Ms Andrea J. Saks, Chair, ITU-T Joint Coordination Activity on Accessibility and Human Factors (JCA_AHF), was the session lead and presented findings on the agenda points, which included:
Remote participation: blind participants have difficulties accessing WebEx. This Dynamic Coalition (DC) is suggesting that other possibilities be explored, such as ZOOM, for example. ZOOM was looked into by an ITU team which concluded that it is good for people with disabilities. The DC remains open to other suggestions.
Lack of time for testing: It is important to think about ease of access, good rooms, and good visibility. Technology which is put to use has to be capable of being accessed by the people who come to participate (either online or in situ). Ms Saks stated that the captioning for the meeting had been good, and that the team providing it remotely from the USA was doing a great job.
The registration process, both online and onsite: the physical accessibility to the venue - due to road works at the main entrance of the Palais des Nations (the venue for IGF 2017) was made harder, and there was a great amount of difficulty for people with disabilities. For future meetings the suggestion is to have clear instructions on how to access the venue.
Ms Saks then invited comments from the audience.
A visually-challenged person stated that for the use of mics in the room there should be a ‘beep’ signal, indicating when the mic was on or off. He pointed out that WebEx is a complex tool to navigate, and that it makes people with disabilities feel marginalised and unable to actively and equally participate. When it comes to networking within the IGF he stated, ‘Just as much as we can’t see people, people are not seeing us. I bet there are a lot of people out there, but we don’t meet much.’ In the light of the need for greater in situ inclusion, Saks suggested sending information to all participants about the participation of attendees with disabilities, with an invitation to, ‘share and talk to us’.
Mr Muhammed Shabbir, a session attendee, endorsed the notion of WebEx being inaccessible, suggesting the following two options: Firstly, to talk to WebEx in order to motivate them to make the tool more accessible for users with disabilities. Secondly, if the first option does not happen, then a change of platform is the solution.
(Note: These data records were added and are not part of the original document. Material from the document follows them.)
Calculated properties

Within PBEsol, the magnesium zinc oxide Mg2Zn3O5 in Imm2, No. 44 ((001) in-plane biaxial strain of -2.25%) is found to have a volume of 11.7 Å³ per atom. Within rSCAN, a two-dimensional crystal of MoSeTe (+1.5% in-plane uniaxial strain perpendicular to the shortest lattice vector, other dimensions fixed) (remark: doubtful) is found to have an electron affinity of 4.56 eV.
Q: What does LDA give for TiMoAl2 (space group Imm2) (remark: doubtful: the average over energy may be far from the value at the Fermi level itself, and can even change the other way)?
A: The density of states within about 0.2 eV of the Fermi level is 0.729 states/eV per atom.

Compound, System, Functional, Remark, Result
methylated amorphous SiO₂ with 2.8 Si-CH₃/nm² and 1.4 OH/nm² (model of SiOCH), "reaction O-H* + WCl5 → O-WCl4* + HCl, 1.45 nm² periodic slab, gas held at 10 Pa", transition-state theory on r2SCAN+rVV10, this method missed its lab check on sticking probabilities; one patch of a glass that a learned potential made; the slab may have a lower form, "log10 of the net rate per site in s⁻¹, ignoring competing reactions (150 °C) 2.6; log10 of the net rate per site in s⁻¹, ignoring competing reactions (250 °C) 1.8; log10 of the net rate per site in s⁻¹, ignoring competing reactions (350 °C) 1.3; log10 of the net rate per site in s⁻¹, ignoring competing reactions (450 °C) 1.0"
amorphous Si3N4 with 4.3 NH2 and 4.3 NH per nm², "reaction N-H* + Hf(NO3)4 → N-Hf(NO3)3* + HNO3 at a full inhibitor layer of acetic acid (bound by AcOH + NH2* → C2H3O2* + NH3; 4.3 per nm²), 1.16 nm² cell, gas at 10 Pa", transition-state theory on HSE06-D3(BJ)//r2SCAN+rVV10, "not checked against measurements; from a constrained structure, not a true saddle; its edge-sharing tetrahedra may be unusually reactive; one patch of a glass that a learned potential made; the slab has a lower form; with estimated vibrations", "log10 of the net rate per site in s⁻¹, ignoring competing reactions (150 °C) -13.4; log10 of the net rate per site in s⁻¹, ignoring competing reactions (250 °C) -11.5; log10 of the net rate per site in s⁻¹, ignoring competing reactions (350 °C) -10.3"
DFT results

1. Pd3Ni3GeSi2 [No. 174], (0001) plane strained biaxially by -2%: DFT (PBEsol) mean atomic volume 12.5 Å³/atom
2. LiInCo4Se8 [No. 216]: PET-OMat-S (machine-learned potential) mean atomic volume 20.0 Å³/atom
3. PbSc2ZrO6 [No. 121]: DFT (PBEsol) mean atomic volume 12.4 Å³/atom
4. NiFe [No. 221]: PET-OMat-S (machine-learned potential) mean atomic volume 11.4 Å³/atom; vs expt.: NiFe (P4/mmm): volume = 11.49 Å³/atom (diffraction)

Calculated properties

The initial uptake of tricarbonyl(2,3-dimethylbutadiene)ruthenium with no inhibitor on wurtzite CoO(0001) with 5.7 bridging OH per nm² (a model of cobalt's native oxide) versus methylated amorphous SiO2 (a model of SiOCH), with 2.8 Si-CH3 and 1.4 OH per nm² (p<sub>precursor</sub> = 10 Pa) was studied in transition-state theory on r2SCAN+rVV10 (no better than guessing on published processes) (remark: this method missed its lab check on sticking probabilities; first steps on ideal surfaces, not a film's selectivity; one patch of a glass that a learned potential made; the limits are for a further step that takes 1 s or no time; the slab may have a lower form; this approach missed its lab check on selectivity; uptake on SiOCH may be too low; uptake on oxidised Co may be too low), where its log₁₀ of uptake rate on oxidized Co over SiOCH (lower limit, 150 °C) equals 0.8, its log₁₀ of uptake rate on oxidized Co over SiOCH (lower limit, 250 °C) equals 0.7, its log₁₀ of uptake rate on oxidized Co over SiOCH (lower limit, 350 °C) equals 0.7, its upper limit of log10 of the uptake rate on oxidised Co over that on SiOCH at 150 °C equals 3.9, its upper limit of log10 of the uptake rate on oxidised Co over that on SiOCH at 250 °C equals 4.8 and its upper limit of log10 of the uptake rate on oxidised Co over that on SiOCH at 350 °C equals 5.4.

In addition, he also suggested using ZOOM for online communication, at it has proved to be good for the ISOC meetings he attends and organises as a Chair. Mr Shabbir’s last suggestion pointed out the importance of including special documentation on how to use the available tools at the conference, from which all attendees would benefit, not only people with disabilities.
A third comment from the audience referred to the fact that WebEx is a proprietary tool, and that it is the WebEx team which will decide if accessibility is an issue or not. If WebEx was an open source tool then money could be invested to implement the necessary accessibility features.